Fastest network node embeddings in the west
MIT License
506 stars 59 forks source link

Issue with gensim 4.0.0+ #37

Open cthoyt opened 3 years ago

cthoyt commented 3 years ago

It appears one of the argument names has changed in the newly released version of GenSim. This has also caused some pain in other libraries using this package for node2vec implementations (e.g., https://github.com/krishnanlab/PecanPy/issues/16)

Traceback (most recent call last):
  File "embed_nodevectors.py", line 150, in <module>
    main()
  File "/Users/cthoyt/.virtualenvs/indra/lib/python3.8/site-packages/click/core.py", line 829, in __call__
    return self.main(*args, **kwargs)
  File "/Users/cthoyt/.virtualenvs/indra/lib/python3.8/site-packages/click/core.py", line 782, in main
    rv = self.invoke(ctx)
  File "/Users/cthoyt/.virtualenvs/indra/lib/python3.8/site-packages/click/core.py", line 1066, in invoke
    return ctx.invoke(self.callback, **ctx.params)
  File "/Users/cthoyt/.virtualenvs/indra/lib/python3.8/site-packages/click/core.py", line 610, in invoke
    return callback(*args, **kwargs)
  File "embed_nodevectors.py", line 137, in main
    model.fit(graph)
  File "/Users/cthoyt/.virtualenvs/indra/lib/python3.8/site-packages/nodevectors/node2vec.py", line 130, in fit
    self.model = gensim.models.Word2Vec(
TypeError: __init__() got an unexpected keyword argument 'size'
VHRanger commented 3 years ago

Thanks.

I can make a patch that checks the gensim version for now and routes the argument depending on the version.

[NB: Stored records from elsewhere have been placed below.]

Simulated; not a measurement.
{"material": "amorphous TiO₂", "defect": "Mg in place of Ti", "method": "These results are calculated by density functional theory, in the hybrid HSE06 unless a key names another functional. The film is modelled by 6 periodic cells, with no surface, which were chosen from 8 for a low energy and a wide gap. First the learned potential PET-MAD-S 1.6 quenched them from the melt at about 50 K/ps, with springs to keep hot anions from pairing. r²SCAN then aged each by keeping whichever of over 100 local disturbances lowered it, and r²SCAN+rVV10 relaxed it to zero stress. Plain r²SCAN then relaxed its atoms once more. Each site is a random Ti atom of a cell. The film only relaxes about the defect, and isn't melted or annealed with it, so an impurity that was there during growth may be bonded otherwise. Our plane-wave PAW DFT code relaxed each charge at fixed volume and spin, first in r²SCAN (500 eV) from distorted starts and from the neighbouring charges' structures, and then in HSE06 (450 eV) from the best of those, at Γ. Spin–orbit coupling and zero-point motion are left out. Charged cells have Kumagai and Oba's correction, and vertical levels that of Gake et al., both in our own code, with the film's dielectric constants from perturbation theory in r²SCAN, at Γ in one to three of its cells.", "known_error": "In our tests, mostly on vacancies, H and main-group guests in oxides and nitrides, a site's thermodynamic level in HSE06 moved by 0.05 eV in VASP at the same structures (root mean square), by 0.2 in a cell four times as large, and by 0.2 with 60% more starts, which moved a mean of six sites by 0.1. Most hardly moved, and a few by 1 eV or more. Those starts moved HSE06's vertical levels by 0.4 eV, and formation energies in both HSE06 and r²SCAN by 0.2, apart from two sites in Si₃N₄. Where we compared them, HSE06's gaps of such cells lay from about 1.5 eV under measured ones (SiO₂ and AlN) to about 1 over (Nb₂O₅), so whether a level near an edge is in a real film's gap isn't settled.", "check_against_measurements": "In HSE06, eleven vertical levels in amorphous oxides were 0.9 eV from measured absorption, photoemission and detrapping energies (root mean square), which misses our bar of 0.6, though an absorption also has the attraction that these leave out. The error in a change was 1.2 eV, against 2.1 for predicting none. HSE06's thermodynamic levels in two silicate glasses failed against redox potentials in melts: under 80% of pairs were in order, and changes were worse than predicting none. A melt compensates each charge and these cells don't, and the errors follow the defect's charge, by about 1 eV for each unit.", "definitions": "A level is the Fermi level at which two relaxed charges are equal in energy, whatever barrier lies between them. A vertical level keeps the atoms of its first charge, and has no attraction between electron and hole. Each method's edges are its own highest filled and lowest empty levels of the same cell with nothing added. They can be tail states, and they and the film's own traps can lie on the miscoordinated atoms that a fast quench leaves. U is the level at which a charge gains an electron less that at which it loses one. It is given only at sites where every carrier is on or beside the defect, and the spin on the Mg changes in both steps with no bond between anions made or broken, so its mean needn't be the difference of the mean levels. A carrier counts as spread if under about half of it lies in a sphere of 15 atoms' volume. So small a cell can't hold a shallow, hydrogen-like state. A state with no unpaired electron is spin-restricted. Each method has its own state of each charge, which is the lowest that it found, except that one with a spread carrier has to be 0.7 eV lower to count, and one with a carrier trapped elsewhere 0.5 eV. Charges that weren't tried can be lower, as the film itself can trap further carriers. A bond is any contact within 0.45 Å of the covalent radii's sum that no third atom bridges at over 80°. Formation energies have the Fermi level at the method's own valence edge, and exchange atoms with hcp Mg and ω-Ti. They leave out what the glass itself gained, where undoing the defect shows a gain. If the Mg held all the change, its formal valence would be the charge plus 4. An atom's spin or share is that in its Voronoi cell.", "charges_tried": ["0", "−1", "−2"], "site": "3 of 6", "place_angstrom": [6.04, 1.59, 7.64], "bonds_of_the_Ti_that_was_there_in_r2scan": "O at 1.88, O at 1.88, O at 1.92, O at 2.00, O at 2.00, O at 2.09 Å", "the_host_cells_atoms_by_number_of_bonds_in_r2scan": {"O": {"2": 15, "3": 51, "4": 6}, "Ti": {"5": 11, "6": 23, "7": 2}}, "structure_before_relaxing_made_from_the_r2scan_host": {"lattice_angstrom": [[10.487, 0.106, 0.014], [0.114, 10.981, 0.241], [0.017, 0.239, 10.713]], "positions_angstrom": {"O1": [6.76, 10.45, 10.22], "O2": [5.53, 4.83, 2.28], "O3": [4.77, 5.55, 10.15], "O4": [4.25, 8.07, 8.54], "O5": [6.57, 1.28, 1.33], "O6": [2.35, 3.66, 6.35], "O7": [2.44, 10.53, 4.53], "O8": [7.01, 5.62, 9.1], "O9": [0.89, 9.74, 0.11], "O10": [2.96, 9.18, 2.09], "O11": [5.14, 6.14, 7.32], "O12": [2.54, 11.28, 7.85], "O13": [1.26, 11.02, 2.43], "O14": [10.51, 5.24, 1.99], "O15": [5.25, 8.4, 5.93], "O16": [8.03, 5.24, 6.68], "O17": [10.33, 3.77, 10.89], "O18": [1.51, 1.32, -0.18], "O19": [10.34, 4.93, 7.31], "O20": [3.52, 6.74, 1.22], "O21": [10.3, 7.32, 6.8], "O22": [0.78, 2.41, 7.95], "O23": [7.03, 9.34, 4.1], "O24": [3.74, 6.77, 4.85], "O25": [6.07, 3.58, 7.82], "O26": [4.7, 3.18, 0.64], "O27": [0.74, 2.7, 3.22], "O28": [9.84, 6.08, 9.46], "O29": [2.83, 9.12, 6.83], "O30": [0.33, 7.08, 0.6], "O31": [8.21, 10.33, 1.95], "O32": [8.21, 3.77, 2.57], "O33": [4.35, 1.87, 6.59], "O34": [9.52, 1.55, 1.7], "O35": [2.28, 6.34, 6.64], "O36": [9.49, 0.78, 10.05], "O37": [1.32, 7.17, 3.48], "O38": [3.7, 0.89, 0.93], "O39": [1.83, 5.41, 9.43], "O40": [3.73, 10.24, 10.18], "O41": [3.15, 4.97, 3.31], "O42": [10.23, 10.97, 6.58], "O43": [1.46, 1.49, 5.5], "O44": [0.58, 9.13, 5.17], "O45": [6.75, 1.93, 5.93], "O46": [3.51, 2.12, 3.72], "O47": [2.32, 4.02, 0.86], "O48": [6.95, 8.31, 8.52], "O49": [8.75, 9.08, 10.48], "O50": [0.47, 4.95, 4.96], "O51": [6.54, 6.06, 4.81], "O52": [5.69, 9.83, 1.75], "O53": [7.14, 3.56, 0.11], "O54": [5.52, 7.39, 3.0], "O55": [8.14, 7.61, 2.1], "O56": [1.34, 7.93, 8.83], "O57": [5.59, 1.83, 9.49], "O58": [9.43, 2.62, 5.8], "O59": [5.1, 4.12, 5.14], "O60": [5.49, 11.17, 4.68], "O61": [5.88, 7.73, 0.26], "O62": [5.42, 10.62, 7.65], "O63": [3.34, 3.02, 9.01], "O64": [6.24, 2.22, 3.41], "O65": [7.73, 0.83, 7.91], "O66": [9.6, 9.26, 8.29], "O67": [8.37, 7.79, 5.57], "O68": [8.86, 3.25, 8.81], "O69": [8.22, 0.63, 4.18], "O70": [10.38, 9.05, 2.5], "O71": [9.11, 6.4, 3.88], "O72": [7.87, 10.01, 6.6], "Ti73": [10.1, 7.09, 2.41], "Ti74": [6.88, 0.27, 3.06], "Ti75": [0.61, 5.41, 10.81], "Ti76": [2.98, 2.71, 10.76], "Ti77": [8.49, 1.1, 5.98], "Ti78": [5.48, 0.38, 0.22], "Ti79": [4.95, 5.67, 3.89], "Ti80": [7.42, 7.51, 3.91], "Ti81": [9.43, 6.11, 5.74], "Ti82": [3.8, 7.49, 6.71], "Ti83": [4.58, 8.16, 1.65], "Ti84": [1.9, 1.37, 3.67], "Ti85": [1.07, 6.27, 8.04], "Ti86": [3.83, 9.94, 8.34], "Ti87": [7.85, 9.9, 8.75], "Ti88": [0.51, 3.39, 6.18], "Ti89": [2.47, 10.56, 0.81], "Ti90": [1.44, 9.22, 3.44], "Ti91": [1.59, 10.61, 6.23], "Ti92": [5.01, 2.14, 4.78], "Ti93": [0.11, 8.61, 9.93], "Ti94": [6.15, 4.94, 6.49], "Ti95": [5.8, 7.1, 9.22], "Ti96": [2.7, 2.28, 7.46], "Ti97": [3.92, 4.97, 1.14], "Ti98": [9.79, -0.08, 1.13], "Ti99": [6.17, 9.84, 5.77], "Ti100": [9.58, 9.05, 6.4], "Ti101": [9.91, 3.35, 2.09], "Ti102": [5.78, 3.96, 9.72], "Ti103": [6.61, 3.27, 1.87], "Ti104": [2.11, 5.84, 4.5], "Ti105": [8.69, 4.97, 8.52], "Ti106": [7.34, 8.94, 0.95], "Ti107": [10.29, 2.3, 9.58], "Mg108": [6.04, 1.59, 7.64]}}, "gap_in_hse06_ev": 4.27, "gap_in_r2scan_ev": 3.01, "levels": [{"charges": "0/−1", "above_valence_edge_in_hse06_ev": 2.08, "below_conduction_edge_in_hse06_ev": 2.19, "above_valence_edge_in_r2scan_ev": 1.08, "notes_on_hse06": ["Here the spin changes on the atoms beside the Mg, and hardly on the Mg itself."]}, {"charges": "−1/−2", "above_valence_edge_in_hse06_ev": 1.44, "below_conduction_edge_in_hse06_ev": 2.83, "above_valence_edge_in_r2scan_ev": 0.77, "notes_on_hse06": ["Here the spin changes on the atoms beside the Mg, and hardly on the Mg itself."]}, {"charges": "0/−2", "above_valence_edge_in_hse06_ev": 1.76, "below_conduction_edge_in_hse06_ev": 2.51, "above_valence_edge_in_r2scan_ev": 0.93}], "vertical_levels": [{"from_charge": "−1", "to_charge": "−2", "above_valence_edge_in_hse06_ev": 3.06, "below_conduction_edge_in_hse06_ev": 1.21}], "states_in_hse06": [{"charge": "0", "unpaired_electrons": 0, "carriers": "on or beside the defect", "lowest_of_the_charges_tried_at_fermi_levels": "below 1.76 eV", "formation_energy_in_r2scan_ev": 4.94, "bonds_of_the_added_Mg": "O at 1.92, O at 1.97, O at 2.00, O at 2.03, O at 2.10, O at 2.17 Å", "new_bonds_between_anions": ["O45–O65 at 1.47 Å"], "other_minima": [{"uncorrected_energy_over_this_in_hse06_ev": 0.22, "unpaired_electrons": 0}, {"uncorrected_energy_over_this_in_hse06_ev": 1.09, "unpaired_electrons": 2, "carriers": "some trapped elsewhere in the film"}], "unpaired_electrons_tried_in_either_method": [0, 2], "starts": {"HSE06": 3, "r²SCAN": 16}, "largest_force_ev_per_angstrom": 0.057, "relaxed_positions_of_atoms_that_moved_over_0.15_angstrom": {"O5": [6.52, 1.32, 1.53], "O33": [4.29, 1.88, 6.42], "O40": [3.54, 10.12, 10.14], "O45": [6.97, 1.22, 6.32], "O46": [3.5, 2.09, 3.53], "O53": [7.16, 3.58, 0.27], "O57": [5.68, 1.92, 9.69], "O58": [9.44, 2.71, 5.67], "O63": [3.33, 2.82, 8.9], "O64": [6.38, 2.3, 3.66], "O65": [7.74, 1.11, 7.57], "O69": [8.39, 0.6, 4.15], "O72": [7.87, 9.87, 6.74], "Ti77": [8.81, 1.09, 5.89], "Ti87": [7.78, 9.72, 8.76], "Ti91": [1.67, 10.5, 6.13], "Ti92": [4.85, 2.17, 4.67], "Ti95": [5.69, 6.99, 9.3], "Ti96": [2.67, 2.18, 7.33], "Ti99": [6.15, 9.98, 5.95], "Ti103": [6.7, 3.28, 2.03], "Mg108": [5.72, 1.64, 7.79]}}, {"charge": "−1", "unpaired_electrons": 1, "carriers": "on or beside the defect", "formation_energy_in_r2scan_ev": 6.02, "correction_included_in_hse06_ev": 0.14, "bonds_of_the_added_Mg": "O at 1.96, O at 1.97, O at 2.06, O at 2.09, O at 2.12, O at 2.19 Å", "atoms_with_most_spin": [{"atom": "O65", "spin": 0.75, "from_the_added_atom_angstrom": 2.1, "bonds": "Ti at 1.98, Mg at 2.12, Ti at 2.20 Å"}, {"atom": "O72", "spin": 0.22, "from_the_added_atom_angstrom": 3.3, "bonds": "Ti at 1.94, Ti at 2.04, Ti at 2.17, Ti at 2.27 Å"}], "other_minima": [{"uncorrected_energy_over_this_in_hse06_ev": 0.44, "unpaired_electrons": 1}, {"uncorrected_energy_over_this_in_hse06_ev": 0.53, "unpaired_electrons": 1}], "unpaired_electrons_tried_in_either_method": [1], "starts": {"HSE06": 3, "r²SCAN": 11}, "largest_force_ev_per_angstrom": 0.036, "relaxed_positions_of_atoms_that_moved_over_0.15_angstrom": {"O65": [7.86, 0.66, 7.87], "Ti77": [8.47, 1.16, 5.82]}}, {"charge": "−2", "unpaired_electrons": 0, "lowest_of_the_charges_tried_at_fermi_levels": "above 1.76 eV", "formation_energy_in_r2scan_ev": 6.79, "correction_included_in_hse06_ev": 0.35, "bonds_of_the_added_Mg": "O at 1.95, O at 1.96, O at 2.09, O at 2.09, O at 2.09, O at 2.20 Å", "unpaired_electrons_tried_in_either_method": [0, 2], "starts": {"HSE06": 2, "r²SCAN": 9}, "largest_force_ev_per_angstrom": 0.022, "relaxed_positions_of_atoms_that_moved_over_0.15_angstrom": {"O65": [7.9, 0.77, 7.92]}}]}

0.6846], ["O", 0.2349, 0.5673, 0.8884], ["O", 0.8771, 0.3248, 0.66], ["Ga", 0.8518, 0.0005, 0.6283], ["Sc", 0.0462, 0.3805, 0.6405], ["Sc", 0.8201, 0.7589, 0.7362], ["O", 0.0814, 0.9552, 0.9091], ["O", 0.9197, 0.1453, 0.7041], ["O", 0.8519, 0.7174, 0.8719], ["Ga", 0.7805, 0.5594, 0.8939], ["O", 0.7084, 0.3946, 0.8752], ["O", 0.1292, 0.0549, 0.7943], ["O", 0.6416, 0.3171, 0.9614], ["O", 0.6655, 0.6016, 0.7585], ["O", 0.4936, 0.9886, 0.6123], ["O", 0.2803, 0.7816, 0.8582], ["Ga", 0.3382, 0.8328, 0.6271], ["O", 0.5495, 0.681, 0.6573], ["O", 0.6685, 0.0803, 0.9155], ["Ga", 0.8097, 0.3767, 0.8466], ["Sc", 0.1519, 0.4057, 0.7413], ["O", 0.6416, 0.2928, 0.6128], ["Ga", 0.5146, 0.3264, 0.6361], ["Ga", 0.6772, 0.4276, 0.694], ["O", 0.8722, 0.944, 0.7558], ["Ga", 0.8726, 0.2864, 0.6955], ["O", 0.1697, 0.8121, 0.6113], ["Ga", 0.1084, 0.82, 0.9242], ["Ga", 0.6724, 0.673, 0.943], ["Ga", 0.9764, 0.7112, 0.6904], ["Ga", 0.6163, 0.1722, 0.8865], ["O", 0.4506, 0.0794, 0.8665], ["O", 0.3565, 0.3426, 0.6548], ["O", 0.939, 0.7085, 0.6555], ["O", 0.5135, 0.5133, 0.9617], ["O", 0.5629, 0.1374, 0.778], ["Ga", 0.641, 0.9037, 0.9256], ["O", 0.0074, 0.2875, 0.9132], ["O", 0.4184, 0.8331, 0.7657], ["Sc", 0.4931, 0.3467, 0.9375], ["O", 0.4866, 0.7774, 0.9088], ["Sc", 0.1704, 0.5672, 0.8473], ["Sc", 0.1751, 0.3686, 0.8924], ["Sc", 0.2997, 0.0784, 0.8937], ["Ga", 0.335, 0.763, 0.8934], ["Ga", 0.2594, 0.6845, 0.6846], ["O", 0.1348, 0.3141, 0.963], ["O", 0.7589, 0.5297, 0.8177], ["O", 0.2757, 0.6077, 0.8146], ["Ga", 0.9898, 0.0828, 0.7815], ["O", 0.133, 0.7194, 0.7073], ["O", 0.2783, 0.914, 0.8069], ["Ga", 0.9308, 0.5972, 0.952], ["O", 0.7652, 0.8349, 0.9162], ["O", 0.2116, 0.5314, 0.6619], ["O", 0.6426, 0.5316, 0.9177], ["O", 0.2364, 0.9468, 0.756], ["O", 0.951, 0.6363, 0.9156], ["Sc", 0.7141, 0.665, 0.6384], ["Ga", 0.9085, 0.8907, 0.8915], ["O", 0.8095, 0.6522, 0.9645], ["O", 0.2035, 0.0293, 0.8551], ["Ga", 0.8372, 0.069, 0.7372]]}, "definitions": "The barrier for holes is the channel's valence edge less the insulator's, and that for electrons is the insulator's conduction edge less the channel's. By our own rule, the glass's valence edge passes over one filled level for every 20 anions, which in oxides usually puts it 0.2 to 0.7 eV under the highest, and with nitrogen can put it further. Its conduction edge passes over up to as many empty levels that are spread over fewer than ten atoms.", "run_times": ["r²SCAN and HSE06 on the channel's crystal (4 atoms): 11 s on 16 vCPUs (Intel Xeon).", "melt, quench and vibrations of the glass with PET-MAD, 6 runs (115 atoms): 1,073 to 2,518 s each on 4 vCPUs (AMD EPYC, Intel Xeon).", "r²SCAN relaxation of the glass in the DFT code, 6 runs (115 atoms): 68 to 419 s each on 16 vCPUs (AMD EPYC, Intel Xeon).", "levels of the glass in the DFT code, once with HSE06 and twice with dielectric-dependent PBE0, 6 runs (115 atoms): 384 to 700 s each on 16 vCPUs (AMD EPYC, Intel Xeon).", "melt and quench of the insulator on the channel with PET-MAD, 10 runs (302 atoms): 812 to 4,090 s each on 16 vCPUs (AMD EPYC, Intel Xeon).", "r²SCAN relaxation of the stack in the DFT code, 10 runs (392 atoms): 371 to 760 s each on 16 vCPUs (AMD EPYC)."]}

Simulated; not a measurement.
{"series": "AlH2* + CuCl* → AlH2Cl* + Cu*, on the clean faces of conductors", "what_changes": "the face", "about": "These values are gathered from the members' own records, and the series may have further members that aren't given here. A pair of members is compared in the methods that have both. The methods disagree on it if two put it in opposite orders, each by more than any stated margin, and it's otherwise too close to tell if one is within that margin. Signs are counted likewise. A percentage is null where the mean size is within the margin. Agreement between methods doesn't show that they're right.", "quantities": [{"quantity": "the reaction's energy, in eV", "methods_and_checks": ["Plane-wave PAW DFT. rev-vdW-DF2 made the structures and vibrations, from starts that learned potentials proposed, and r²SCAN+rVV10, optB88-vdW and RPBE are single points on those structures. optB88-vdW is close kin to rev-vdW-DF2, so their agreement shows little, and RPBE has no dispersion, so it binds large fragments too weakly. A star marks what is adsorbed. Each fragment is alone in its cell on a clean face, where a film that grows is crowded and rough. Energies are electronic, with no zero-point energy unless they say so. Against 9 binding energies of H, O and small molecules on Ru, Rh and Ir, derived from measurements, the mean absolute error was 0.33 eV (29% of the mean size) in rev-vdW-DF2, 0.49 (43%) in r²SCAN+rVV10, 0.33 (29%) in optB88-vdW and 0.29 (25%) in RPBE. In rev-vdW-DF2, all of them were too strong. RPBE's error is mostly that of NH₃ and two alkanes, which it binds too weakly or not at all. In rev-vdW-DF2, 7 differences between them of over 0.2 eV (0.61 on average) were 25% off, and 100% had the right sign. So rev-vdW-DF2 missed our pass mark (0.2 eV and 25%, with differences under 50% off and 85% right in sign). Trends between faces are barely tested. No measured case had a halogen, a precursor or a large ligand, or was on Mo or a compound. In all 26 whole reactions that were checked against tabulated enthalpies (of metal halides, carbonyls and RuO₄), all four methods put the way from the gaseous precursor to the film too far uphill, by a mean 1.6 to 1.9 eV a molecule (47% to 57% of the mean size). Their spread doesn't show this error, and how it's shared among the steps is unknown."], "members": [{"member": "Cu(111)", "rev-vdW-DF2": -0.39, "r²SCAN+rVV10": -0.35, "optB88-vdW": -0.39, "RPBE": -0.56}, {"member": "θ-CuAl₂(001)", "note": "Cu* moves distant atoms of the slab by up to 0.63 Å, so its energy may include a change of the face itself.", "rev-vdW-DF2": 0.01, "r²SCAN+rVV10": -0.25, "optB88-vdW": -0.03, "RPBE": 0.03}], "agreement": {"margin": 0.05, "all methods but RPBE": {"on_each_member's_sign": {"agree": 1, "disagree": 0, "too_close_to_tell": 1}, "on_each_pair's_order": {"agree": 1, "disagree": 0}}, "all methods": {"on_each_member's_sign": {"agree": 1, "disagree": 0, "too_close_to_tell": 1}, "on_each_pair's_order": {"agree": 1, "disagree": 0}}, "r²SCAN+rVV10 against rev-vdW-DF2": {"on_each_member's_sign": {"agree": 1, "disagree": 0, "too_close_to_tell": 1}, "on_each_pair's_order": {"agree": 1, "disagree": 0}, "mean_difference": -0.11, "mean_absolute_difference_as_percent_of_the_mean_size": 75.0, "mean_absolute_difference_in_changes_between_members_as_percent_of_their_mean_size": 75.0}, "optB88-vdW against rev-vdW-DF2": {"on_each_member's_sign": {"agree": 1, "disagree": 0, "too_close_to_tell": 1}, "on_each_pair's_order": {"agree": 1, "disagree": 0}, "mean_difference": -0.02, "mean_absolute_difference_as_percent_of_the_mean_size": 10.0, "mean_absolute_difference_in_changes_between_members_as_percent_of_their_mean_size": 10.0}, "RPBE against rev-vdW-DF2": {"on_each_member's_sign": {"agree": 1, "disagree": 0, "too_close_to_tell": 1}, "on_each_pair's_order": {"agree": 1, "disagree": 0}, "mean_difference": -0.075, "mean_absolute_difference_as_percent_of_the_mean_size": 47.5, "mean_absolute_difference_in_changes_between_members_as_percent_of_their_mean_size": 47.5}}}, {"quantity": "the barrier, as the rise from the reactants to the highest of them, the top and the products, in eV", "methods_and_checks": ["Plane-wave PAW DFT. rev-vdW-DF2 made the structures and vibrations, from starts that learned potentials proposed, and r²SCAN+rVV10, optB88-vdW and RPBE are single points on those structures. optB88-vdW is close kin to rev-vdW-DF2, so their agreement shows little, and RPBE has no dispersion, so it binds large fragments too weakly. A star marks what is adsorbed. Each fragment is alone in its cell on a clean face, where a film that grows is crowded and rough. Energies are electronic, with no zero-point energy unless they say so. Against 15 barriers of small molecules on Ru, Rh, Ir and NiAl, derived from measurements (three are those of functionals that match molecular beams, one of them RPBE), the mean absolute error was 0.41 eV (46% of the mean size) in rev-vdW-DF2, 0.50 (55%) in r²SCAN+rVV10, 0.35 (39%) in optB88-vdW and 0.16 (18%) in RPBE. On average rev-vdW-DF2 put the 7 from the gas 0.56 eV (77%) too low, the 5 splittings on the surface 0.29 eV (31%) too low and the 3 recombinations 0.28 eV (22%) too high. In rev-vdW-DF2, 29 differences between them of over 0.2 eV (0.87 on average) were 58% off, and 86% had the right sign. So rev-vdW-DF2 missed our pass mark (0.2 eV and 25%, with differences under 50% off and 85% right in sign). RPBE met it. Trends between faces are barely tested. No measured case had a halogen, a precursor or a large ligand, or was on Mo or a silicide. In all 26 whole reactions that were checked against tabulated enthalpies (of metal halides, carbonyls and RuO₄), all four methods put the way from the gaseous precursor to the film too far uphill, by a mean 1.6 to 1.9 eV a molecule (47% to 57% of the mean size). Their spread doesn't show this error, and how it's shared among the steps is unknown."], "members": [{"member": "Cu(111)", "note": "Just after this saddle the step's new bond is made and its old one hasn't fully parted, so this is only one of its stages. Another may be higher than was found. The minimum just before the top, with the reactants side by side, lies 0.32 eV below them apart, so the barrier from there is that much higher.", "rev-vdW-DF2": 0.0, "r²SCAN+rVV10": 0.0, "optB88-vdW": 0.0, "RPBE": 0.0}, {"member": "θ-CuAl₂(001)", "note": "Cu* moves distant atoms of the slab by up to 0.63 Å, so its energy may include a change of the face itself. Just after this saddle the step's new bond is made and its old one hasn't fully parted, so this is only one of its stages. Another may be higher than was found. The minimum just before the top, with the reactants side by side, lies 0.25 eV below them apart, so the barrier from there is that much higher.", "rev-vdW-DF2": 0.33, "r²SCAN+rVV10": 0.24, "optB88-vdW": 0.34, "RPBE": 0.2}], "agreement": {"margin": 0.05, "all methods but RPBE": {"on_each_member's_sign": {"agree": 1, "disagree": 0, "too_close_to_tell": 1}, "on_each_pair's_order": {"agree": 1, "disagree": 0}}, "all methods": {"on_each_member's_sign": {"agree": 1, "disagree": 0, "too_close_to_tell": 1}, "on_each_pair's_order": {"agree": 1, "disagree": 0}}, "r²SCAN+rVV10 against rev-vdW-DF2": {"on_each_member's_sign": {"agree": 1, "disagree": 0, "too_close_to_tell": 1}, "on_each_pair's_order": {"agree": 1, "disagree": 0}, "mean_difference": -0.045, "mean_absolute_difference_as_percent_of_the_mean_size": 27.3, "mean_absolute_difference_in_changes_between_members_as_percent_of_their_mean_size": 27.3}, "optB88-vdW against rev-vdW-DF2": {"on_each_member's_sign": {"agree": 1, "disagree": 0, "too_close_to_tell": 1}, "on_each_pair's_order": {"agree": 1, "disagree": 0}, "mean_difference": 0.005, "mean_absolute_difference_as_percent_of_the_mean_size": 3.0, "mean_absolute_difference_in_changes_between_members_as_percent_of_their_mean_size": 3.0}, "RPBE against rev-vdW-DF2": {"on_each_member's_sign": {"agree": 1, "disagree": 0, "too_close_to_tell": 1}, "on_each_pair's_order": {"agree": 1, "disagree": 0}, "mean_difference": -0.065, "mean_absolute_difference_as_percent_of_the_mean_size": 39.4, "mean_absolute_difference_in_changes_between_members_as_percent_of_their_mean_size": 39.4}}}]}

Long term the idea would be to remove the gensim dependency entirely. It's a heavy dependency that's a moving target and only used for this one part of Node2Vec.

It has a lot of overhead for Node2Vec. For one, we need to map nodenames back from random walks to a format gensim accepts.

We could just train a word2vec model directly on the nodeIDs (ints, so would be faster) and re-map the embedding dictionary keys from nodeID -> node name only once after everything is trained.

This could be achieved either by stripping the node2vec C code and integrating it in CSRGraphs or by using another C/C++ implementation, like this one:

https://github.com/xgfs/node2vec-c

(which works on CSR representation already, not too far from csrgraphs) or this one:

https://github.com/snap-stanford/snap/tree/master/examples/node2vec

and integrating it into CSRGraphs.

hhu1 commented 3 years ago

Following bash command worked for me:

pip3 install -I gensim==3.8.0
Wapiti08 commented 2 years ago

Following bash command worked for me:

pip3 install -I gensim==3.8.0

That did not solve my problem. It is still there